Hollande said he hoped an internationally recognized alternative Syrian government would speed the fall of President Bashar al-Assad. The United States supports such a unified movement, but on Monday it declined to endorse Hollande’s proposal, which would provide Western backing to a decentralized movement that could include extremist elements.
The latest appeal reflects growing frustration — in France and elsewhere in Europe — with international inaction to stop the bloodshed in Syria. On Monday, at least 148 people were killed in an offensive by Syrian government forces in Damascus and the surrounding area, according to opposition activists. At least 42 people died in an aerial bombardment in the northeast suburb of Zamalka.
Earlier in the day, Syrian rebels shot down a military helicopter over Damascus, according to the rebel Free Syrian Army. Dramatic video footage of the helicopter attack, posted online Monday, showed a smoking aircraft circling horizontally before taking a dramatic vertical dip and plunging to the ground in flames.
The sound of heavy machine-gun fire can be heard on the video, along with chants of “God is great.”
U.S. officials and outside military experts said it is doubtful that rebels used shoulder-fired or surface-to-air missiles to bring down the helicopter. Those weapons are considered game-changers, and it is unclear whether the rebels have been able to get them.
An estimated 20,000 people have been killed in the Syrian conflict, which grew out of prodemocracy protests that began in March 2011. By some measures, the violence has intensified in recent weeks.
On Saturday in the Damascus suburb of Darayya, more than 320 people were killed, many of them shot in the head, in what opposition groups described as the largest massacre of the conflict.

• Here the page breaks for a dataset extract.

Simulation summary

HSE06 run on stillwellite-type BaBAsO₅ (213̄0) surface, terminated by O (out of BaAsO) over O, BaAs (out of Ba₂BAs₂O), O, O (out of BO₂), O (out of BaAsO), O, BaBAs (out of Ba₂BAs₂O), BO (out of BO₂), 2 O, O, O, O, O, BO (out of BO₂) and BaAsO, from the bulk band edges finished: EA = 2.2 eV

Hollande’s proposal stopped short of an international call to arms but nonetheless recalled former French president Nicolas Sarkozy’s early insistence that the world must act to stop atrocities in Libya under Moammar Gaddafi. Although the White House chafed at the pressure, Sarkozy’s readiness to use warplanes to enforce a zone of protection inside Libya helped drive the Obama administration’s embrace of a no-fly zone.
“France asks the Syrian opposition to form a provisional government — inclusive and representative — that can become the legitimate representative of the new Syria,” Hollande said in a speech to France’s corps of ambassadors.
Many Western nations and Arab countries have called for Assad to leave power, but none has formally recognized the opposition as the country’s legitimate leaders.